David Peng presses a key on his computer and a “wheel of fortune” spins on the whiteboard at the front of his class, on financial literacy for teenagers. It stops on a painful scenario: “A neighbour’s air conditioner leak has destroyed your computer.”

Some of his students laugh with relief: they had allocated one of 17 plastic beans on the worksheets in front of them to insurance premiums. The rest sigh as they are forced to remove three beans from other items to pay for a new computer, depriving them of planned spending on clothes, concerts or eating out.

Peng’s class at Stuyvesant, a highly competitive state-funded New York high school, is just a short walk from Wall Street. But even these basic lessons in budgeting, saving and borrowing have found a ready audience. And it is one of many US financial literacy initiatives now being supported — with funding and resources — by wealthy entrepreneurs and individual donors.

“This is such an important subject,” says maths teacher Peng. He has found that, from low-income immigrant Americans to the privileged children of CEOs, “no matter what their background, they have very limited knowledge.”

Although many of his students go on to work in finance, “a lot don’t have any courses in personal finance even at college; we try to break the stigma that finances should be private”.

Peng is part of a growing movement calling for better financial literacy education nationwide, to tackle the negative economic consequences of Americans’ lack of pecuniary understanding.

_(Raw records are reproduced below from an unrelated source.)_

| formula | method | remark | thermochemical threshold energy at 0 K [eV] |
|---|---|---|---|
| the gas-phase dissociative electron attachment e⁻ + InHMe → InH + CH3⁻ | r2SCAN-D4//ωB97X-D3(BJ) | not checked against measurements | 1.24 |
Computed values

| compound | symmetry | system | method | remark | result |
|---|---|---|---|---|---|
| FrCs2I2Br | Cm | - | r²SCAN0 | - | theoretical minimum direct band gap 5.673 eV |
| K₂InCl₅ | #5 | - | mBEEF | - | volume 35.3 Å^3/atom |
| SnSeS4 | P2/m | - | PBE0 | - | theoretical band gap 2.29 eV |
| Ti₃Nb₃C₄N₂ | #99 | - | DFT (PBEsol) | - | incompressibility 302 GPa |
| TiAuAl | #194 | - | PET-OMat-S (machine-learned potential) | - | volume 16.5 Å^3/atom |
| Ta₁₀NbV | #12 | - | PET-OMat-S (machine-learned potential) | - | arithmetic mean of the Voigt and Reuss shear moduli 33.16 GPa; Young's modulus E in the Hill approximation 93.86 GPa; ν_VRH 0.415; longitudinal wave velocity of the polycrystalline aggregate 3.894 km s⁻¹; aggregate shear-wave velocity V_S 1.483 km s⁻¹; θ_D^el 191.4 K |
| ScSbV₂O₈ | #3 | - | PET-MAD-S 1.6 (machine-learned potential) | - | frequency of the lowest Γ-point optical mode (negative values denote imaginary frequencies) 23.54 cm^-1 |
| ordered Ga₀.₅Al₀.₅Sb | #31 | - | DFT-LDA | - | incompressibility 56 GPa |
| Zr₂MoAu | #123 | - | HSE06 hybrid DFT | without LO-TO splitting | top zone-centre optical mode 236 cm^-1 |
| Zr5Co | P4/mmm | +1.5% shear strain between [100] and [001] | EAM (force field) | without LO-TO splitting | top zone-centre optical mode 213 cm^-1 |
| LuScB₂O₆ | #148 | +1% uniaxial strain along [0001] | r2SCAN meta-GGA | - | volume 10.7 Å^3/atom |
| ordered Mg₀.₈Hg₀.₂O | #87 | - | DFT-LDA | - | conduction-band effective mass 0.29 m_0 |
| CdGaAlSe₃Te | #1 | on the lattice of CdInAlSe3Te | DFT (PBEsol) | - | theoretical minimum direct band gap 1.436 eV |
| Rb2LiMoF6 | Fm-3m | on the lattice of K2LiMoF6 | DFT (PBEsol) | - | highest spin magnetic moment among all atomic sites 1.870 Bohr magnetons |
| CsHO | #36 | -3% biaxial strain in the (001) plane | DFT-LDA | without LO-TO splitting | top zone-centre optical mode 2908 cm^-1 |
| Mo₆PtAl | #200 | - | PET-OMAD-S (machine-learned potential) | - | ΔE_f -0.22 eV per atom |
| LiY₂AuO₂Te₂ | #115 | +0.8% uniaxial strain along [100] | evGW0@r²SCAN | - | theoretical band gap 1.55 eV |
| Y3GeTe2 | P-3m1 | - | PET-OMAD-S (machine-learned potential) | - | elastic constant C44 53.90 GPa; ν_VRH 0.271; longitudinal wave velocity of the polycrystalline aggregate 4.258 km s⁻¹; aggregate shear-wave velocity V_S 2.388 km s⁻¹; θ_D^el 263.7 K |
| Ta₂FeCoPt₄ | #65 | - | PET-OMat-S (machine-learned potential) | - | volume 14.8 Å^3/atom |
| AuBiAs | P3m1 | - | r2SCAN meta-GGA | - | volume 23.6 Å^3/atom |
| CaTlInBr₄ | #8 | - | r²SCAN+rVV10 | - | ΔE_f -1.63 eV per atom |
| ordered Hg₀.₇₅Cd₀.₂₅S₀.₅Se₀.₅ | #35 | - | B1WC | doubtful: the run may have ended in a false, metastable or unconverged electronic or spin state | theoretical minimum direct band gap 0.208 eV |
| CsCaP | #129 | -1% biaxial strain in the (001) plane | r²SCAN+D4 | - | static k value 11.1 |
| LuMoN₃ | #40 | - | HSE06 hybrid DFT | without LO-TO splitting | top zone-centre optical mode 963 cm^-1 |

Prof Annamaria Lusardi, an authority on the topic based at Stanford University, says: “If we had to give a grade to the US for adult financial literacy, it would be an ‘F’. In our tests, they only answer half the questions. That’s surprising in the country with the most developed financial markets.”

As in most other countries she studies, Lusardi has found basic arithmetic skills are missing, with many people unable to understand the effects of inflation on their income or to calculate the annual charges on a loan with an interest rate of 2 per cent.

Other gaps reflect increasing financial complexity. “The world is changing so fast,” Lusardi says. “You cannot just use common wisdom or rely on your parents, who never faced cryptocurrency and didn’t have to pay off student loans. It’s different in a country where young people in college start their economic life in debt.”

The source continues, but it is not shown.